By Client. Client shall indemnify, hold harmless, and, at RefAssured’s option, defend RefAssured from and against all costs and reasonable expenses (including reasonable attorneys’ fees), damages, losses, and liabilities for any actions arising out of any (a) IP Exclusions, (b) Client Content (including without limitation any third party claim that any Client Content is false, misleading, disparaging, infringing or a misappropriation, as applicable, of any intellectual property rights of a third party), or (c) Client breaches of its obligations in this Agreement. RefAssured agrees to give Client: (i) prompt written notice of such claim (except that delayed notification will not negate Client’s obligations if such delay did not materially prejudice Client’s ability to defend the claim); (ii) authority to control and direct the defense and/or settlement of such claim; and (iii) such information and assistance as Client may reasonably request, at Client’s expense, in connection with such defense and/or settlement. Notwithstanding the foregoing, Client shall not settle any third-party claim, unless such settlement completely and forever releases RefAssured with respect thereto or unless RefAssured provides its prior written consent to such settlement. In any action for which Client provides defense on behalf of RefAssured, RefAssured may participate in such defense at its own expense by counsel of its choice.
TERM & TERMINATION
This Agreement shall commence on the 1ST Term Year Start Date and will continue until the 1st Term Year End Date, in both cases as stated on the Order Form, unless a renewal period is indicated on the Order Form in which case this Agreement shall renew in accordance therewith.
Upon expiration of the Initial Term, this Agreement shall automatically renew for a new term equal to the Initial Term length (each a “Renewal Term”, together with the Initial Term, the “Term”), unless one Party provides the other Party at least ninety (90) days written notice prior to the end of the then-current Term of its intent to not renew the then-current term (“Non-Renewal Notice Deadline”). Automatically renewed Agreements will renew at the most recent Term Year Quantity or then-current usage at the time of Auto-renewal, whichever is higher.
Either party may terminate any Order(s) and/or this Agreement by written notice to the other party if the other party is in material breach of this agreement and such breach is not cured within after written notice thereof from the terminating party.
If an Order is terminated, Client shall immediately discontinue the use of the Services for the applicable Order. All Orders shall immediately terminate, and Client shall discontinue all access and use of all Proprietary Items, and each Party shall promptly return or destroy (at the election of the other Party) any Confidential Information of the other Party then in such Party’s possession or control.
Upon termination, Client can request to receive a complete backup of their RefAssured data. Within fourteen (14) business days, from confirmation of the request, RefAssured will provide Client data in the form of a “CSV” or database backup. RefAssured will store Client’s data for twelve (12) months after termination. After twelve (12) months Client’s data will be purged from RefAssured’s services.
GOVERNING LAW
This Agreement and the Order Form will be governed by and construed in accordance with the internal laws of the State of Delaware (without reference to the conflicts of law provisions thereof that would require the application of the law of any other jurisdiction). The parties hereby submit to the jurisdiction of and waive any venue objections against state and federal courts in the State of Delaware in any litigation arising out of the Agreement.

- _EXERCISE_
From the agreement excerpt, list the three things that RefAssured agrees to give Client under the "By Client" paragraph, leaving out the wording in parentheses.

- _EXTRACTED ENTRIES_
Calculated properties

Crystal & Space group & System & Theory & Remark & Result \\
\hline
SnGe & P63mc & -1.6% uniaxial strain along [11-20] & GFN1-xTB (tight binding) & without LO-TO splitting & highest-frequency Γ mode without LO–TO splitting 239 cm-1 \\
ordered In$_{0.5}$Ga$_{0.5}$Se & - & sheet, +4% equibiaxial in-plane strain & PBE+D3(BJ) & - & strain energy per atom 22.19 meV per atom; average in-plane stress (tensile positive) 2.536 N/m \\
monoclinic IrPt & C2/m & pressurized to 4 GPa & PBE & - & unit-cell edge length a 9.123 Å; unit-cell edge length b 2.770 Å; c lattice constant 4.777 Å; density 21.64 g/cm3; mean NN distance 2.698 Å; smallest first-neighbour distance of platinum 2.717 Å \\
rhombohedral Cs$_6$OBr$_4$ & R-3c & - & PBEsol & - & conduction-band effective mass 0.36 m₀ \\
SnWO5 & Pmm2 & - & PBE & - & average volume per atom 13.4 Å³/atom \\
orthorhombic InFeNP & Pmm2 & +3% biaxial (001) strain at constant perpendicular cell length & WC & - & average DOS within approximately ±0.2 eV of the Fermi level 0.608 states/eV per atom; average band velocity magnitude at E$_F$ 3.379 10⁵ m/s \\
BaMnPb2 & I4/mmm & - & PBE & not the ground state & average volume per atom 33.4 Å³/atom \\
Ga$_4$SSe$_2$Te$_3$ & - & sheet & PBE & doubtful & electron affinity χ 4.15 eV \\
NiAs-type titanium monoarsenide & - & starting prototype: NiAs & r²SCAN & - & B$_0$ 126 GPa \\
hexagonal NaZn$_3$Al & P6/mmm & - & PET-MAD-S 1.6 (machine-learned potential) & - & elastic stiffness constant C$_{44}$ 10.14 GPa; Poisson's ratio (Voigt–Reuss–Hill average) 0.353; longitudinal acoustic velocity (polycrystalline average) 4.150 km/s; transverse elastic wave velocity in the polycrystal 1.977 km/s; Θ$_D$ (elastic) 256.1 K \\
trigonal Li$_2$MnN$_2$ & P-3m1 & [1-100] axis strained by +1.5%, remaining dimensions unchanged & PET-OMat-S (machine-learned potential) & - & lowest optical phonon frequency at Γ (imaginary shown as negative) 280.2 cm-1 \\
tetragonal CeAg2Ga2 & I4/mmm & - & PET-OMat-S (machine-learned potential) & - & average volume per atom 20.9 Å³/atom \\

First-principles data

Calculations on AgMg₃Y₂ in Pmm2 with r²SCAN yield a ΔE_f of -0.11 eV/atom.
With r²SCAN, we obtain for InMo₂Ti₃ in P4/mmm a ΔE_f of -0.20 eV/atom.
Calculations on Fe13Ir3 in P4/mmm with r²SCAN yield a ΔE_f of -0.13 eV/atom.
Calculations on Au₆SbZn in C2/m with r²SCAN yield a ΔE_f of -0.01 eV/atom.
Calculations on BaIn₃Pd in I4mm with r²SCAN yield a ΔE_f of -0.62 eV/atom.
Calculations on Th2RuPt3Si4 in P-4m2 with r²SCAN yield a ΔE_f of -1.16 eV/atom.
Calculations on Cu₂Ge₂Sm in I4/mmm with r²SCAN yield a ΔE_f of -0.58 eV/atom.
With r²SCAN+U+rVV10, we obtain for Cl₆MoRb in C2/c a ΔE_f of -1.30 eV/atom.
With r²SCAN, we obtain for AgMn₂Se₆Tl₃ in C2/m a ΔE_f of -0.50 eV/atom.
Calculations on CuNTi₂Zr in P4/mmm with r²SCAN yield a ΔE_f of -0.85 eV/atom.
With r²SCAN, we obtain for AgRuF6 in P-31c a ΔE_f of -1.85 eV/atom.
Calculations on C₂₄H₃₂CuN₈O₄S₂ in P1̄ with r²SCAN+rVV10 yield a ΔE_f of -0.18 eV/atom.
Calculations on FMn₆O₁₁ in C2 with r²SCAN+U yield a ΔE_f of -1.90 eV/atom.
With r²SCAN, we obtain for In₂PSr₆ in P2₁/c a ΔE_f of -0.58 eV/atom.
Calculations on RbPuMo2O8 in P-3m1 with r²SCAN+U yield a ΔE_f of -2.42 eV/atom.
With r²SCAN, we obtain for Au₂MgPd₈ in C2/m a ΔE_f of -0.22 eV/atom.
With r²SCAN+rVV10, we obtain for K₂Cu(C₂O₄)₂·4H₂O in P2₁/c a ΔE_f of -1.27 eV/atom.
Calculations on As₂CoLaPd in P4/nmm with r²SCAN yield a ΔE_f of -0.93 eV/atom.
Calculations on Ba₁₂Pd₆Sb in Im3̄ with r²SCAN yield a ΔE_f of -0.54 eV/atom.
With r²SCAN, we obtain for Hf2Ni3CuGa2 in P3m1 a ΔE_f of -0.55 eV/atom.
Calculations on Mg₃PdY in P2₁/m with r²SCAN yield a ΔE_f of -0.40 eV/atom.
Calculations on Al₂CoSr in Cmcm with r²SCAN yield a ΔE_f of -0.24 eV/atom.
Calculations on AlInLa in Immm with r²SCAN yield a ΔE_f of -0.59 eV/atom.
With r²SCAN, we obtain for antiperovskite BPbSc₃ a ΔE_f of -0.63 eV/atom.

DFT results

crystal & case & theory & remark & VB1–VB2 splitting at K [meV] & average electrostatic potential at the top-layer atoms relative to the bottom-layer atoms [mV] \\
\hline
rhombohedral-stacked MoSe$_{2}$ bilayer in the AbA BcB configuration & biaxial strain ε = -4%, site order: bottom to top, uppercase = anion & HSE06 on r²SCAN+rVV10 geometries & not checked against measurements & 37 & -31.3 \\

- _RESPONSE FOR THIS EXERCISE_
- prompt written notice of such claim
- authority to control and direct the defense and/or settlement of such claim
- such information and assistance as Client may reasonably request, at Client’s expense, in connection with such defense and/or settlement